Uri 11.29.10 at 8:39 pm

the idea that anyone would bother to undertake this sifting of your mountain of random inner thoughts, no matter how fascinating you imagine yourself to be, is just nuts.

Oh sure, PsycheRoulette is sure to be a terrible idea… What kind of sicko would find that titillating?

Oh, right, all of them.

9

Ken 11.29.10 at 9:14 pm

skidmarx, Damon Knight told the opposite story in “I See You”, where the device that lets anyone see any place or time becomes public. Society changes.

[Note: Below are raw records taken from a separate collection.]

Relaxed structures: In2Ga6P7As

In In2Ga6P7As, one Ga atom in 18 (site 6 of 6) was replaced by B, Cd or Hg. All runs used one cell of 48 atoms, in which the atoms and the lattice relaxed.

In2Ga6P7As (R3m), relaxed in HSE06:
{"group": "R3m", "cell": {"a": 3.959, "c": 77.833}, "sites": [["As", "3a", 0, 0, 0.2188], ["Ga", "3a", 0, 0, 0.0023], ["Ga", "3a", 0, 0, 0.1227], ["Ga", "3a", 0, 0, 0.2503], ["Ga", "3a", 0, 0, 0.3757], ["Ga", "3a", 0, 0, 0.7492], ["Ga", "3a", 0, 0, 0.8746], ["In", "3a", 0, 0, 0.4985], ["In", "3a", 0, 0, 0.6261], ["P", "3a", 0, 0, 0.0922], ["P", "3a", 0, 0, 0.3453], ["P", "3a", 0, 0, 0.4657], ["P", "3a", 0, 0, 0.5934], ["P", "3a", 0, 0, 0.7188], ["P", "3a", 0, 0, 0.8443], ["P", "3a", 0, 0, 0.972]]}

B substituting for Ga (site 6 of 6) in In2Ga6P7As (R3m), 1 in 18, relaxed in r2SCAN:
48
Lattice="-5.8865 -3.3985 0.0001 0 -6.7971 0.0001 0 -2.2661 25.762" pbc="T T T"
P -5.864 -10.183 2.07
P -3.924 -6.822 2.07
P -1.984 -3.386 2.07
In -1.948 -7.922 3.075
In -3.924 -4.548 3.076
In -0.015 -4.523 3.075
P -1.957 -7.927 5.624
P -3.924 -4.537 5.625
P -0.005 -4.529 5.623
Ga -3.924 -9.062 6.376
Ga -1.962 -5.665 6.391
Ga -0.001 -2.266 6.391
As -3.924 -9.061 8.828
As -1.96 -5.665 8.838
As -0.002 -2.267 8.838
Ga -5.882 -10.197 9.689
Ga -3.924 -6.796 9.689
Ga -1.966 -3.399 9.689
P -5.88 -10.199 12.032
P -3.924 -6.792 12.032
P -1.968 -3.401 12.032
In -1.962 -7.93 13.027
In 0 -4.531 13.027
In -3.924 -4.532 13.057
P -1.962 -7.93 15.572
P -3.924 -4.532 15.611
P 0 -4.532 15.572
Ga -3.924 -9.048 16.349
Ga -1.949 -5.672 16.35
Ga -0.013 -2.273 16.35
P -3.924 -9.029 18.711
P -1.933 -5.681 18.712
P -0.029 -2.283 18.712
Ga -5.839 -10.223 19.477
Ga -3.924 -6.743 19.477
Ga -2.009 -3.426 19.477
P -5.668 -10.322 21.839
P -3.924 -6.545 21.839
P -2.181 -3.525 21.839
Ga -1.962 -7.93 22.495
B -3.924 -4.532 22.5
Ga 0 -4.532 22.495
P -3.924 -4.532 24.538
P -1.962 -7.93 24.823
P 0 -4.532 24.823
Ga -3.924 -9.102 25.483
Ga -5.852 -5.645 25.483
Ga -1.996 -5.645 25.483

B substituting for Ga (site 6 of 6) in In2Ga6P7As (R3m), 1 in 18, relaxed in PBEsol:
48
Lattice="-5.8677 -3.3877 0.0001 0 -6.7755 0.0001 0 -2.259 25.6795" pbc="T T T"
P -5.844 -10.15 2.06
P -3.912 -6.802 2.06
P -1.98 -3.375 2.06
In -1.94 -7.896 3.063
In -3.912 -4.536 3.064
In -0.016 -4.508 3.063
P -1.95 -7.902 5.599
P -3.912 -4.524 5.601
P -0.006 -4.514 5.599
Ga -3.912 -9.033 6.347
Ga -1.955 -5.647 6.365
Ga -0.001 -2.259 6.365
As -3.912 -9.032 8.795
As -1.954 -5.648 8.807
As -0.002 -2.26 8.807
Ga -5.863 -10.164 9.662
Ga -3.912 -6.774 9.662
Ga -1.961 -3.389 9.662
P -5.86 -10.167 11.999
P -3.912 -6.769 11.999
P -1.964 -3.391 11.999
In -1.955 -7.904 12.991
In -3.912 -4.518 13.026
In -0.001 -4.517 12.991
P -1.956 -7.905 15.523
P 0 -4.517 15.523
P -3.912 -4.517 15.568
Ga -3.912 -9.018 16.298
Ga -1.942 -5.655 16.299
Ga -0.014 -2.267 16.299
P -3.912 -8.998 18.655
P -1.925 -5.665 18.656
P -0.031 -2.277 18.656
Ga -5.819 -10.191 19.419
Ga -3.912 -6.72 19.419
Ga -2.004 -3.416 19.418
P -5.64 -10.295 21.776
P -3.912 -6.513 21.776
P -2.184 -3.519 21.776
Ga -1.956 -7.905 22.42
B -3.912 -4.517 22.421
Ga 0 -4.517 22.42
P -3.912 -4.517 24.447
P -1.956 -7.905 24.745
P 0 -4.518 24.745
Ga -3.912 -9.078 25.396
Ga -5.83 -5.625 25.396
Ga -1.994 -5.625 25.396

B substituting for Ga (site 6 of 6) in In2Ga6P7As (R3m), 1 in 18, relaxed in HSE06:
48
Lattice="-5.8954 -3.4037 0 0 -6.8074 0.0001 0 -2.2693 25.7837" pbc="T T T"
P -5.873 -10.198 2.078
P -3.93 -6.833 2.078
P -1.987 -3.391 2.078
In -1.951 -7.934 3.074
In -3.93 -4.555 3.075
In -0.014 -4.53 3.074
P -1.96 -7.939 5.621
P -3.93 -4.544 5.622
P -0.005 -4.535 5.621
Ga -3.93 -9.076 6.376
Ga -1.965 -5.673 6.391
Ga -0.001 -2.269 6.391
As -3.93 -9.075 8.835
As -1.963 -5.674 8.845
As -0.002 -2.27 8.845
Ga -5.891 -10.212 9.7
Ga -3.93 -6.806 9.7
Ga -1.969 -3.404 9.7
P -5.889 -10.214 12.051
P -3.93 -6.802 12.051
P -1.971 -3.406 12.051
In -1.965 -7.942 13.037
In 0 -4.538 13.037
In -3.93 -4.539 13.066
P -1.965 -7.942 15.58
P -3.93 -4.539 15.618
P 0 -4.538 15.58
Ga -3.93 -9.062 16.359
Ga -1.952 -5.68 16.36
Ga -0.013 -2.277 16.36
P -3.93 -9.042 18.727
P -1.935 -5.69 18.728
P -0.03 -2.287 18.728
Ga -5.846 -10.239 19.495
Ga -3.93 -6.751 19.495
Ga -2.014 -3.432 19.495
P -5.669 -10.342 21.863
P -3.93 -6.546 21.863
P -2.192 -3.535 21.863
Ga -1.965 -7.942 22.516
B -3.93 -4.538 22.518
Ga 0 -4.538 22.516
P -3.93 -4.538 24.554
P -1.965 -7.942 24.848
P 0 -4.538 24.848
Ga -3.93 -9.118 25.505
Ga -5.86 -5.652 25.505
Ga -2.001 -5.652 25.505

Cd substituting for Ga (site 6 of 6) in In2Ga6P7As (R3m), 1 in 18, relaxed in r2SCAN:
48
Lattice="-5.9484 -3.4331 0.0009 0 -6.8662 0.0018 0 -2.2955 25.9548" pbc="T T T"
P -3.966 -6.854 2.2
P -0.014 -6.877 2.202
P -1.969 -3.444 2.201
In -5.938 -8.019 3.172
In -1.993 -8.019 3.172
In -3.966 -4.568 3.17
P -5.946 -8.015 5.734
P -1.986 -8.015 5.734
P -3.966 -4.577 5.732
Ga -3.966 -9.158 6.479
Ga -1.983 -5.724 6.47
Ga 0 -2.291 6.469
As -3.966 -9.159 8.933
As -5.948 -5.724 8.927
As -1.984 -5.724 8.927
Ga -3.966 -6.868 9.767
Ga -0.002 -6.868 9.768
Ga -1.981 -3.435 9.767
P -3.966 -6.872 12.113
P -0.003 -6.868 12.112
P -1.98 -3.435 12.112
In -1.983 -8.013 13.106
In -3.966 -4.579 13.089
In 0 -4.58 13.105
P -3.966 -4.58 15.629
P 0 -4.581 15.65
P -1.983 -8.014 15.651
Ga -3.966 -9.165 16.402
Ga -5.941 -5.72 16.4
Ga -1.99 -5.72 16.4
P -3.966 -9.176 18.756
P -5.933 -5.716 18.754
P -1.999 -5.716 18.754
Ga -3.966 -6.895 19.52
Ga -0.024 -6.855 19.52
Ga -1.959 -3.422 19.519
P -3.966 -6.999 21.86
P -0.108 -6.81 21.86
P -1.874 -3.377 21.859
Ga -1.983 -8.015 22.618
Cd -3.966 -4.582 22.614
Ga 0 -4.582 22.617
P -1.983 -8.019 25.017
P 0 -4.586 25.016
P -3.966 -4.587 25.15
Ga -3.966 -9.163 25.782
Ga -1.983 -5.73 25.782
Ga 0 -2.297 25.781

Cd substituting for Ga (site 6 of 6) in In2Ga6P7As (R3m), 1 in 18, relaxed in PBEsol:
48
Lattice="-5.9288 -3.4217 0.001 0 -6.8434 0.002 0 -2.2886 25.8678" pbc="T T T"
P -0.014 -6.854 2.19
P -3.953 -6.831 2.189
P -1.963 -3.432 2.189
In -5.918 -7.992 3.159
In -1.987 -7.992 3.159
In -3.953 -4.552 3.157
P -5.926 -7.988 5.708
P -1.979 -7.988 5.708
P -3.953 -4.562 5.706
Ga -3.953 -9.127 6.45
Ga -1.976 -5.705 6.439
Ga 0 -2.283 6.438
As -3.953 -9.128 8.9
As -5.928 -5.705 8.893
As -1.977 -5.705 8.893
Ga -3.953 -6.845 9.738
Ga -0.003 -6.845 9.739
Ga -1.974 -3.423 9.738
P -3.953 -6.851 12.078
P -0.004 -6.846 12.078
P -1.973 -3.424 12.077
In -1.977 -7.987 13.071
In -3.953 -4.565 13.053
In 0 -4.565 13.07
P -1.976 -7.988 15.603
P -3.953 -4.566 15.58
P 0 -4.566 15.602
Ga -3.953 -9.136 16.35
Ga -5.922 -5.702 16.348
Ga -1.983 -5.702 16.348
P -3.953 -9.146 18.699
P -5.913 -5.698 18.697
P -1.992 -5.698 18.697
Ga -3.953 -6.872 19.457
Ga -0.023 -6.834 19.457
Ga -1.954 -3.412 19.456
P -3.953 -6.963 21.794
P -0.097 -6.794 21.793
P -1.879 -3.372 21.792
Ga -1.976 -7.989 22.539
Cd -3.953 -4.568 22.539
Ga 0 -4.568 22.538
P -1.976 -7.993 24.931
P 0 -4.571 24.93
P -3.953 -4.572 25.054
Ga -3.953 -9.133 25.689
Ga -1.976 -5.712 25.69
Ga 0 -2.29 25.689

Cd substituting for Ga (site 6 of 6) in In2Ga6P7As (R3m), 1 in 18, relaxed in HSE06:
48
Lattice="-5.9531 -3.437 -0.0003 0 -6.874 -0.0005 0 -2.2894 26.0294" pbc="T T T"
P -3.969 -6.857 2.216
P -0.014 -6.882 2.216
P -1.97 -3.445 2.216
In -5.943 -8.025 3.184
In -1.995 -8.025 3.184
In -3.969 -4.57 3.184
P -5.95 -8.021 5.743
P -1.987 -8.021 5.743
P -3.969 -4.579 5.743
Ga -3.969 -9.165 6.494
Ga -1.985 -5.728 6.486
Ga 0 -2.291 6.486
As -5.952 -5.727 8.949
As -1.985 -5.727 8.949
As -3.969 -9.166 8.955
Ga -3.969 -6.874 9.8
Ga -0.002 -6.873 9.8
Ga -1.982 -3.436 9.801
P -3.969 -6.876 12.151
P -0.003 -6.872 12.151
P -1.981 -3.435 12.151
In -1.985 -8.019 13.141
In -3.969 -4.582 13.126
In 0 -4.582 13.142
P -1.984 -8.019 15.682
P -3.969 -4.582 15.662
P 0 -4.582 15.682
Ga -3.969 -9.173 16.438
Ga -5.946 -5.723 16.438
Ga -1.991 -5.723 16.438
P -3.969 -9.183 18.797
P -5.937 -5.718 18.797
P -2.001 -5.718 18.797
Ga -3.969 -6.902 19.567
Ga -0.025 -6.859 19.567
Ga -1.96 -3.422 19.567
P -3.969 -6.996 21.912
P -0.107 -6.81 21.912
P -1.877 -3.373 21.912
Ga -1.985 -8.018 22.69
Cd -3.969 -4.581 22.69
Ga 0 -4.581 22.69
P -1.984 -8.017 25.094
P 0 -4.58 25.094
P -3.969 -4.58 25.224
Ga -3.969 -9.165 25.865
Ga -5.952 -5.725 25.864
Ga -1.986 -5.725 25.864

Hg substituting for Ga (site 6 of 6) in In2Ga6P7As (R3m), 1 in 18, relaxed in r2SCAN:
48
Lattice="-5.9473 -3.4329 0.0007 0 -6.8658 0.0013 0 -2.2936 25.9452" pbc="T T T"
P -3.965 -6.855 2.198
P -0.012 -6.875 2.199
P -1.971 -3.442 2.199
In -5.938 -8.017 3.17
In -1.992 -8.017 3.17
In -3.965 -4.569 3.169
P -5.945 -8.014 5.731
P -1.985 -8.014 5.731
P -3.965 -4.577 5.729
Ga -3.965 -9.157 6.476
Ga -1.983 -5.723 6.468
Ga 0 -2.291 6.467
As -3.965 -9.157 8.929
As -5.947 -5.723 8.924
As -1.983 -5.723 8.924
Ga -3.965 -6.868 9.763
Ga -0.002 -6.867 9.763
Ga -1.98 -3.434 9.762
P -3.965 -6.871 12.108
P -0.003 -6.867 12.108
P -1.98 -3.434 12.108
In -1.983 -8.012 13.098
In -3.965 -4.578 13.082
In 0 -4.579 13.097
P -1.982 -8.012 15.645
P -3.965 -4.579 15.625
P 0 -4.579 15.644
Ga -3.965 -9.163 16.395
Ga -5.941 -5.719 16.393
Ga -1.989 -5.719 16.393
P -5.933 -5.715 18.75
P -1.997 -5.715 18.75
P -3.965 -9.173 18.751
Ga -3.965 -6.89 19.51
Ga -0.02 -6.856 19.51
Ga -1.962 -3.423 19.509
P -3.965 -6.99 21.854
P -0.104 -6.81 21.853
P -1.879 -3.377 21.852
Ga -1.982 -8.013 22.618
Hg -3.965 -4.579 22.594
Ga 0 -4.58 22.617
P -1.982 -8.017 25.009
P 0 -4.584 25.009
P -3.965 -4.585 25.133
Ga -3.965 -9.161 25.772
Ga -1.982 -5.728 25.773
Ga 0 -2.295 25.773

Hg substituting for Ga (site 6 of 6) in In2Ga6P7As (R3m), 1 in 18, relaxed in PBEsol:
48
Lattice="-5.928 -3.4215 0.0008 0 -6.843 0.0015 0 -2.2868 25.8619" pbc="T T T"
P -0.012 -6.852 2.19
P -3.952 -6.832 2.188
P -1.964 -3.431 2.189
In -5.918 -7.99 3.158
In -1.986 -7.99 3.158
In -3.952 -4.553 3.157
P -5.925 -7.987 5.707
P -1.979 -7.987 5.707
P -3.952 -4.561 5.705
Ga -3.952 -9.126 6.448
Ga -1.976 -5.704 6.439
Ga 0 -2.283 6.438
As -3.952 -9.127 8.898
As -5.927 -5.704 8.892
As -1.977 -5.704 8.892
Ga -3.952 -6.845 9.735
Ga -0.002 -6.844 9.735
Ga -1.974 -3.423 9.735
P -3.952 -6.849 12.075
P -0.003 -6.845 12.075
P -1.973 -3.423 12.075
In -3.952 -4.564 13.048
In -1.976 -7.986 13.065
In 0 -4.564 13.065
P -1.976 -7.986 15.599
P -3.952 -4.565 15.577
P 0 -4.565 15.598
Ga -3.952 -9.134 16.344
Ga -5.921 -5.701 16.343
Ga -1.983 -5.701 16.343
P -3.952 -9.143 18.695
P -5.914 -5.697 18.694
P -1.99 -5.697 18.694
Ga -3.952 -6.867 19.45
Ga -0.02 -6.834 19.449
Ga -1.957 -3.413 19.448
P -3.952 -6.957 21.789
P -0.094 -6.794 21.788
P -1.882 -3.373 21.787
Ga -1.976 -7.987 22.541
Hg -3.952 -4.565 22.525
Ga 0 -4.566 22.54
P -1.976 -7.991 24.927
P 0 -4.57 24.926
P -3.952 -4.571 25.043
Ga -3.952 -9.131 25.685
Ga -1.976 -5.71 25.686
Ga 0 -2.288 25.685

Hg substituting for Ga (site 6 of 6) in In2Ga6P7As (R3m), 1 in 18, relaxed in HSE06:
48
Lattice="-5.9518 -3.4363 -0.0003 0 -6.8727 -0.0007 0 -2.2883 26.0205" pbc="T T T"
P -3.968 -6.857 2.215
P -0.012 -6.879 2.214
P -1.972 -3.443 2.214
In -5.942 -8.023 3.181
In -1.993 -8.023 3.181
In -3.968 -4.57 3.182
P -5.949 -8.019 5.74
P -1.986 -8.019 5.74
P -3.968 -4.578 5.74
Ga -3.968 -9.163 6.49
Ga -1.984 -5.726 6.483
Ga 0 -2.29 6.483
As -5.951 -5.726 8.946
As -1.985 -5.726 8.946
As -3.968 -9.163 8.951
Ga -3.968 -6.872 9.795
Ga -0.002 -6.871 9.795
Ga -1.982 -3.435 9.796
P -3.968 -6.874 12.147
P -0.003 -6.87 12.147
P -1.981 -3.434 12.147
In -1.984 -8.017 13.134
In -3.968 -4.581 13.12
In 0 -4.581 13.135
P -1.984 -8.017 15.677
P -3.968 -4.581 15.658
P 0 -4.581 15.677
Ga -3.968 -9.17 16.431
Ga -5.945 -5.722 16.432
Ga -1.99 -5.722 16.432
P -3.968 -9.18 18.792
P -5.937 -5.718 18.793
P -1.999 -5.718 18.793
Ga -3.968 -6.896 19.557
Ga -0.021 -6.86 19.558
Ga -1.963 -3.423 19.558
P -3.968 -6.985 21.906
P -0.099 -6.813 21.906
P -1.885 -3.377 21.907
Ga -1.984 -8.016 22.692
Hg -3.968 -4.58 22.677
Ga 0 -4.58 22.693
P -1.984 -8.015 25.087
P 0 -4.578 25.088
P -3.968 -4.578 25.206
Ga -3.968 -9.162 25.858
Ga -5.95 -5.723 25.857
Ga -1.986 -5.723 25.857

I doubt Psycheleaks, or rather the hypothetical technology on which it’s based, would work. Neuroscience seems to be showing that what we perceive as our thoughts is just the tip of what’s going on, and is often just an after-the-fact rationalization of what the rest of our minds have already decided to do. The monitors would pick up dozens of streams from each individual, most of which would not be verbal or even rational.

Which reminds me to find time to re-watch “Forbidden Planet.”

10

Theophylact 11.30.10 at 6:09 pm

T. L. Sherred‘s “E for Effort” anticipated Asimov by nearly a decade.

11

Keith 11.30.10 at 8:45 pm

Ken:

Forbidden Planet is on my Holiday watchlist as well, partially in honor of the late Leslie Nielsen, but also because it’s just a damn fine movie. I also have a seed of an idea about how the Krell were undone but what was essentially Twitter becoming self aware and I want to check that in context.

12

mark 12.01.10 at 3:40 am

No way would something like this set a new “normal,” let alone overnight. Instead, anytime someone extracted an especially tidbit from someone else’s thought logs, you’d be *more* driven to condemn it. Because the only (imperfect) defense is to make your public persona the sort of person who would never think something like that.

We’ve essentially done this experiment in taking thoughts out of context repeatedly with cabinet nominees and politicians, and the result has not been the gradual realization that everyone has had some stupid idea at some point, but the empowering of people with a limited public record.

13

Paul 12.06.10 at 1:33 am

the trending topics would be interesting

14

Aaron 12.06.10 at 2:53 am

Despite the popularity among left-wing intelligentsia, the CC standard is rapidly eclipsed by the new CD standard. The quality of ideas varies, but the best estimate of the length of time it would take Cory Doctorow to actually WRITE all the story ideas he has been presented with is around 1.2 gigayears.